Friday, February 1, 2013
Book review: The Scorpio Races
Description from Goodreads (below) can be found here along with other reviews. Linking up with Blonde... Undercover Blonde for Book Club Friday.
It happens at the start of every November: the Scorpio Races. Riders attempt to keep hold of their water horses long enough to make it to the finish line. Some riders live. Others die.
At age nineteen, Sean Kendrick is the returning champion. He is a young man of few words, and if he has any fears, he keeps them buried deep, where no one else can see them.
Puck Connolly is different. She never meant to ride in the Scorpio Races. But fate hasn’t given her much of a chance. So she enters the competition — the first girl ever to do so. She is in no way prepared for what is going to happen.
I loved this book.
I loved this book in a way that made me drop it into conversations whenever I could, in a way that made me randomly call my little sister one night and tell her to put it on hold Now.
I loved this book in a way that made me wish I had it in physical form instead of audiobook so I could read it faster and read it constantly.
Puck is spunky and wonderful and ends up in the races because it's all she can think to do. She throws the idea into conversation like throwing a gauntlet, thinking it will halt a future she doesn't want to come true. And then the circumstances snowball, and there's no way out. Puck will have to ride in the incredibly deadly Scorpio races.
There's an undercurrent of womens' rights in this book which (as a child of the 90s, when the Spice Girls made yelling "girl power" popular, and as a child of hippy-ish parents who never faced any different limitations or expectations for being a girl) I loved. It's there, but it's not overwhelming. It's not an issue book. Just a book with a female main character who challenges the limitations others would place on her. Which is awesome.
Sean is good, too. He's quiet and careful, not the typical main male lead in so many novels. He has his own motivations for wanting to win the races, and they're a big deal, too. And you grow to love both characters and you get scared because there's no way both can win.
And I loved Finn, Puck's little brother. And George. And really everyone. There are so many dynamic, quirky characters in this book to fall in love with.

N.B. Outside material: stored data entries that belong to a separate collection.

Relaxed structures: Ir(001) on ZrO2(210) (polar orthorhombic hafnia structure)

The metal film is strained to fit the substrate, and the learned potential PET-MAD placed it. DFT then relaxed the substrate's upper half and the film's two nearest planes, with the rest of the film rigid.

The substrate's slab alone (32 O and 16 Zr atoms), relaxed in r2SCAN+rVV10:
48
Lattice="0 5.0843 0 -11.4129 0 0 0 0 27.5828" pbc="T T F"
O -1.14 0.905 5.537
O -6.975 1.186 5.5
Zr -5.427 0.148 6.143
O -3.834 1.357 6.307
Zr -11.19 2.089 6.309
O -9.582 0.937 6.485
O -3.708 3.948 6.546
O -9.53 3.463 6.622
Zr -7.883 2.297 6.917
O -6.193 3.498 6.89
Zr -2.205 0.109 7.046
O -0.918 3.475 7.254
O -5.745 0.954 7.963
O -0.275 0.999 8.043
Zr -4.341 2.63 7.973
Zr -9.827 4.919 8.22
O -8.247 1.211 8.626
O -2.832 1.285 8.72
O -8.144 3.771 8.846
O -2.765 3.809 9.026
Zr -1.084 2.549 9.271
O -10.61 3.28 9.332
Zr -6.64 0.007 9.559
O -5.507 3.253 9.575
O -10.098 0.754 10.287
Zr -8.906 2.48 10.34
Zr -2.984 0.078 10.595
O -4.902 0.753 10.562
O -1.333 1.314 10.899
O -7.379 1.206 11.067
O -1.276 3.873 11.183
O -7.277 3.732 11.284
Zr -5.676 2.395 11.679
O -3.824 3.588 11.843
O -9.779 3.515 11.924
Zr -11.181 0.106 11.955
O -3.202 0.995 12.627
Zr -1.909 2.693 12.857
O -9.332 0.975 12.969
Zr -7.628 4.842 12.971
O -5.994 0.941 13.276
O -0.407 1.435 13.368
O -5.928 3.501 13.414
O -0.264 3.927 13.601
Zr -4.329 4.671 13.564
Zr -10.09 2.708 13.743
O -2.96 3.502 14.357
O -8.55 3.749 14.394

The strained film alone (32 Ir atoms), relaxed in r2SCAN+rVV10:
32
Lattice="0 5.0843 0 -11.4129 0 0 0 0 27.5828" pbc="T T F"
Ir -10.37 0.545 16.425
Ir -7.517 0.545 16.425
Ir -4.664 0.545 16.425
Ir -1.81 0.545 16.425
Ir -10.37 3.088 16.425
Ir -7.517 3.088 16.425
Ir -4.664 3.088 16.425
Ir -1.81 3.088 16.425
Ir -8.943 1.816 18.267
Ir -6.09 1.816 18.267
Ir -3.236 1.816 18.267
Ir -0.383 1.816 18.267
Ir -8.943 4.358 18.267
Ir -6.09 4.358 18.267
Ir -3.236 4.358 18.267
Ir -0.383 4.358 18.267
Ir -10.37 0.546 20.206
Ir -7.516 0.546 20.206
Ir -4.663 0.546 20.206
Ir -1.81 0.546 20.206
Ir -10.37 3.088 20.206
Ir -7.516 3.088 20.206
Ir -4.663 3.088 20.206
Ir -1.81 3.088 20.206
Ir -8.943 1.817 22.123
Ir -6.09 1.817 22.123
Ir -3.236 1.817 22.123
Ir -0.383 1.817 22.123
Ir -8.943 4.359 22.123
Ir -6.09 4.359 22.123
Ir -3.236 4.359 22.123
Ir -0.383 4.359 22.123

Relaxed structures: NiSnAs2

Films of NiSnAs2 with (11-20) faces were cut to different thicknesses. Each has the bulk's composition, and bare surfaces. Indices refer to the conventional cell of the ordered crystal (R3m). The in-plane lattice was held at the bulk's, and all atoms relaxed.

The (11-20) surface of NiSnAs2 (R3m), 6.0 Å film, relaxed in PBE (VASP):
12
Lattice="7.2016 -0.0002 0 -2.2087 6.5454 0 0 0 16.9883" pbc="T T F"
As 6.098 0.635 6.053
Sn -1.008 3.193 6.699
As 1.422 4.559 6.934
Ni 4.092 0.157 7.174
As 2.283 0.694 8.494
Ni 2.108 3.044 8.494
As 4.286 3.796 8.494
Sn 4.635 6.468 8.494
Ni 4.092 0.157 9.815
As 1.422 4.559 10.054
Sn -1.008 3.193 10.289
As 6.098 0.635 10.935

The (11-20) surface of NiSnAs2 (R3m), 8.0 Å film, relaxed in PBE (VASP):
16
Lattice="7.2016 -0.0002 0 -2.2087 6.5454 0 0 0 18.9825" pbc="T T F"
As 5.753 0.056 6.568
Sn -0.518 2.695 7.086
As 1.379 5.709 7.28
As 4.091 3.147 8.048
Ni 1.731 3.539 8.248
As 2.338 1.105 8.648
Ni 4.833 0.869 8.697
Sn 5.069 5.789 8.664
Sn 6.174 2.516 10.318
Ni 3.728 4.142 10.286
As 1.234 4.377 10.335
Ni 2.836 0.266 10.735
As 2.987 6.419 10.935
As 2.483 2.437 11.702
Sn -1.622 5.968 11.897
As 4.649 3.329 12.414

Relaxed structures from a DFT study of perovskite CaHfO3; (110) film at -2% biaxial strain

They can include metastable forms, forms that only their symmetry keeps from distorting, and reference structures, such as a clean host or a free molecule. Many lattices were held, and may come from another functional. Learned potentials proposed many of the starting structures, and made any amorphous part.

A crystal, started in the perovskite structure (CaHfO3), relaxed in PBEsol while clamped as a (110) film:
{"group": "Pnma", "cell": {"a": 5.758, "b": 7.79, "c": 5.508}, "sites": [["Ca", "4c", 0.0542, 0.75, 0.4857], ["Hf", "4a", 0, 0, 0], ["O", "4c", 0.0425, 0.25, 0.1119], ["O", "8d", 0.2016, 0.0577, 0.6983]]}

A crystal, started in the perovskite structure (CaHfO3), relaxed in r2SCAN+rVV10 while clamped as a (110) film:
{"group": "Pnma", "cell": {"a": 5.76, "b": 7.794, "c": 5.511}, "sites": [["Ca", "4c", 0.0542, 0.75, 0.4862], ["Hf", "4a", 0, 0, 0], ["O", "4c", 0.0415, 0.25, 0.1103], ["O", "8d", 0.2014, 0.0567, 0.6979]]}

A crystal, started in the perovskite structure (CaHfO3), relaxed in LDA while clamped as a (110) film:
{"group": "Pnma", "cell": {"a": 5.71, "b": 7.718, "c": 5.457}, "sites": [["Ca", "4c", 0.0562, 0.75, 0.4849], ["Hf", "4a", 0, 0, 0], ["O", "4c", 0.0444, 0.25, 0.1148], ["O", "8d", 0.2008, 0.0592, 0.6972]]}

There is adventure and risk and romance and sadness and a bit of violence though it's not too graphic. I was scared for the characters a lot of times. Which means it was really great writing.
love love love.
It was only at the end of the audiobook that I realized the author had also written another book I'd tried to read -- and I say tried because I got so annoyed with the writing of a character in one chapter that I promptly quit reading even though I was over halfway through the book. I was so angry with that book I called my mom and ranted about how this character had suddenly changed and it made no sense and it made me angry and I could write it better.
I loved The Scorpio Races so much I'd be willing to give that book another go.
Have any of you read The Scorpio Races? I'd love to hear what you thought!